Check your understanding:
**1)** In the physics problem about two coherent sound sources, how far apart are $S_{1}$ and $S_{2}$ placed?
**2)** Which answer options, lettered A through D, does the physics problem about two coherent sound sources offer for $d$? List every one with its letter.

Question

Two coherent sources of sound, $S_{1}$ and $S_{2}$, produce sound waves of the same wavelength, $\lambda=1 m ,$ in phase. $S _{1}$ and $S _{2}$ are placed $1.5 m$ apart (see fig.) A listener, located at $L$, directly in front of $S _{2}$ finds that the intensity is at a minimum when he is $2 m$ away from $S _{2}$. The listener moves away from $S _{1},$ keeping his distance from $S _{2}$ fixed. The adjacent maximum of intensity is observed when the listener is at a distance $d$ from $S _{1}$. Then, $d$ is :

• A. 12m
• B. 3m
• C. 5m
• D. 2m

Answer 1

Answer: (B)

Initially $S_{2} L=2 m$
$S _{1} L =\sqrt{2^{2}+(3 / 2)^{2}}$
$S_{1} L=\frac{5}{2}=2.5 m$
$\Delta x = S _{1} L - S _{2} L =0.5 m$
So since $\lambda=1 m $
$ \therefore \Delta x =\frac{\lambda}{2}$
So while listener moves away from $S_1$
Then, $\Delta x\left(=S_{1} L-S_{2} L\right)$ increases
and hence, at $\Delta x =\lambda$ first maxima will appear.
$\Delta x=\lambda=S_{1} L-S_{2} L$
$1= d -2 $
$\Rightarrow d =3 m$

Data section:

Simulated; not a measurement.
{"formula": "Sc4Mg3Rh", "space_group": "P4/mmm", "property": "magnetic moments under pressure", "method": {"name": "r²SCAN, from cells of slightly less and more volume with the shape and atoms relaxed, at 0 K", "program": "dft", "known_error": "In our tests of r²SCAN on three strongly magnetic metals, the net moment's fall with pressure was within 12% of the measured one in two of them, but three times too small in YFe₂, and in 29 crystals whose d ln m/d ln V was 1 or more, another meta-GGA found no magnetic order in half, and typically differed by a factor of two in the rest."}, "caution": "Some of these results are doubtful; see the notes after them.", "values": {"log_moment_slope_with_log_volume": null, "hydrostatic_bulk_modulus_GPa": 54.1}, "structure": {"cell": {"a": 3.328, "c": 15.595}, "sites": [["Sc", "2g", 0, 0, 0.1339], ["Sc", "2g", 0, 0, 0.4025], ["Mg", "1c", 0.5, 0.5, 0], ["Mg", "2h", 0.5, 0.5, 0.265], ["Rh", "1d", 0.5, 0.5, 0.5]], "relaxed_in": "r²SCAN", "starting_structure": "a calculated one from the Alexandria database"}, "ground_state": {"method": "r²SCAN", "program": "dft", "energy_above_hull_meV_per_atom": 16, "magnetic_order": "antiferromagnetic", "kind_of_order_is_decided_in_this_method": false}, "notes_on_the_results": {"notes": ["With 2% less and more volume (steps of 0.02 in ln V), and the shape and atoms relaxed, in the same magnetic order, the pressure changes by +1.14 and −1.02 GPa, which is a bulk modulus of 54.1 GPa. Each 1% of volume changes a by 0.02% and c by 0.97%.", "The integral of the spin density's size, which is 0.13 μB per atom, changes by −1.48% when squeezed and by −0.19% when stretched. Those make no single slope, as where the spin state changes. The squeezed side alone gives a d ln m/d ln V of 0.74 and the stretched side −0.10, and neither counts as a result.", "The remaining notes are on the crystal's structure and ground state.", "The magnetic order is undecided, since the lowest states are too close to rank with confidence. DFT often gives a metal weak moments that the real one lacks, so this one's may not be real."]}, "run_times": {"this_property": ["r²SCAN relaxation in a fixed cell, 7 runs (8 atoms, 484 k-points, spin-polarised): from 23 s (1 step) to 65 s (4 steps) on 16 vCPUs (AMD EPYC), summing to 4.4 min."]}}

Response list:
**1)** $1.5 m$

**2)**
A. 12m
B. 3m
C. 5m
D. 2m